The very beginning of the play set an impressive standard to the dial of music and lighting. The audience received a rather engaging auditory welcome to the play with a dancer in classical ankle bells moving across the stage in fine Beats, with the banner of the play in hand. This was followed by a narrative which guides the audience into the setting of those times and brings forth the gist of the play which would eventually unfold on stage.
Set in the late 1860’s, the play puts forth the turmoiled life of Binodini Dasi, the courtesan turned prolific drama actress, in much symbolic details. Girish Chandra Ghosh, who gave Binodini her first real break at Calcutta’s National theatre, was portrayed magnificently on stage – his magnanimous stature evident all over all throughout the play.
Further on, the various facets of Binodini’s life comes into clear sight and the evident dilemma in her everyday’s living, the theatre and her obligations to her lover back at home. However, each time her precedence lies with the theatre and the ad hoc charm it brings to her – from Binodini Dasi to Nati Binodini, the theatre seemed to be her everything.
The shift in time frame is well moulded with fine narration to guide the audience into its envelopes. The dynamics of the Girish Chandra Ghosh’s life are also depicted henceforth, a drunken desolate concealed by his pompous image in the theatre world. The dint of tear justifiably perceivable in those eyes provides many a moment of goosebumps.
The apparently flat line of events is somewhat deceitfully drab in text and quite the opposite in the method of portrayal on stage. Especially the subtle climax of the lives of the two protagonists – the complete surrender to the divine – along the guiding lights of Lord Ramkrishna Paramhansa, wherein the play ultimately converges, ties several undone knots that evolve through the length of the play; the dichotomy of the theatre world, the plight of those from the lower rungs of the social ladder and so on and so forth.
The direction was ‘complete’ to the T. From strong angles to depict locations of varying temperament to strategic entries to maintain the unity of time, place and action, there could be no complains. The voice modulation is remarkable throughout the play from each member of the cast not allowing any moment of flat conversation.
The lighting, one of the most significant appeals of the play draws immense subconscious attention from the audience as the scenes shift in space and tempers alike.

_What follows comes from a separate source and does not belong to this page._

Simulation summary

tetragonal ZrSnO4 (I4_1/a) by PBE0 (remark: doubtful: it includes the strain energy of another functional's geometry) → energy of mixing from ZrO2 and SnO2 in the P42/nmc structure -24.39 meV/atom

The glowing dark red of a tussle between men with rage, the drunken blue of Girish Chandra Ghosh’s study, all of it makes it a sensational visual appeal.
All in all, in what could easily be defined as an exhilarating hour and a half’s trip down amnesia lane, Nati Binodini, by Sayandeb Bhattacharya and the rest at Smarannik, stood strong as one of the most gripping plays to bestow the stage at Uttam Mancha this month and probably in an even longer time.